For a while, I wrote in my notebook with a brand-new blue ink pen. Then I started editing my writing–crossing out words, adding descriptions, rearranging phrases…. My neat lines of careful cursive deteriorated into wild revisions, circled paragraphs, notations to see a different page with an addition, and pages and pages of scribbling. My heavy editing completely took over my original drafts.
After a while, I realized that I hadn’t lived long enough to have enough material or perspective to write an autobiography. I was overwhelmed by both the scarcity of material, and the time it would take to preserve what little I knew on paper.

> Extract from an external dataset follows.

Machine-learning estimates (not first-principles results)

Calculations on a-Hf$_{0.57}$Lu$_{0.29}$La$_{0.14}$O$_{1.785}$ with ML-r2SCAN+rVV10 (remark: a learned potential made the glass) yield a density of 8.9 g/cm³. Calculations on a-Al$_{0.66}$Si$_{0.19}$Ti$_{0.15}$O$_{1.67}$ with ML-r2SCAN+rVV10 (remark: a learned potential made the glass) yield a density of 3.1 g/cm³. With ML-r2SCAN+rVV10, we obtain for a-Te$_{0.5}$Ti$_{0.4}$La$_{0.1}$O$_{1.95}$ (remark: a learned potential made the glass) a density of 5.0 g/cm³. With ML-r2SCAN+rVV10, we obtain for a-Nb$_{0.55}$Al$_{0.2}$Ga$_{0.18}$Hf$_{0.07}$O$_{2.085}$ (remark: a learned potential made the glass) a density of 4.6 g/cm³. Calculations on amorphous Ga34P16As17Se33 with ML-r2SCAN+rVV10 (remark: a learned potential made the glass) yield a density of 4.6 g/cm³. Calculations on a-SiAlO$_{x}$N$_{y}$ (Si:Al = 89:11, O:N = 10:90) with ML-r2SCAN+rVV10 (remark: a learned potential made the glass) yield a density of 3.0 g/cm³. Calculations on amorphous Ge47B53 with ML-r²SCAN (remark: a learned potential made the glass) yield a density of 5.0 g/cm³. With ML-r²SCAN, we obtain for Mo$_{0.88}$P$_{0.12}$ metallic glass (remark: a learned potential made the glass) a density of 9.4 g/cm³.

I never finished that autobiography. Sometime during my teenage years, I became terribly embarrassed by my scribblings. I decided that there wasn’t anything in that notebook that was worth keeping, that everything I had recorded I would remember for the rest of my life.
It wasn’t true, of course. “I thought I would remember,” but I don’t. When I threw away that notebook, I lost a written record of my childhood self. Much of what I write now is, in a way, an attempt to remember the details of those days.
“I thought I would remember” is part of a series titled “Lost Along the Way.”
4″ x 4″ acrylic and ink on canvas
This concludes my painting series, “Lost Along the Way.” I hope you’ve enjoyed it and that it has evoked for you some meaningful recollections of your own irreplaceable belongings. For this series, I mostly chose objects from my childhood, because I think children have the capacity to treasure and mourn with a purity that too is slowly lost over time.
Ostensibly about loss, this series is really about cherishing, for we only mourn what was precious to us. We lose our irreplaceable belongings in many ways. Sometimes they break, sometimes they’re misplaced. Sometimes they vanish, sometimes they’re thrown away. Sometimes we give them away, sometimes death takes them from us. Most often though, we simply forget.
This was an exercise in remembering, because when we hold in remembrance what was precious to us, our hearts crack open just a little more, allowing the territory of our affections to expand. By remembering, we regain in part what was most important about what was lost along the way.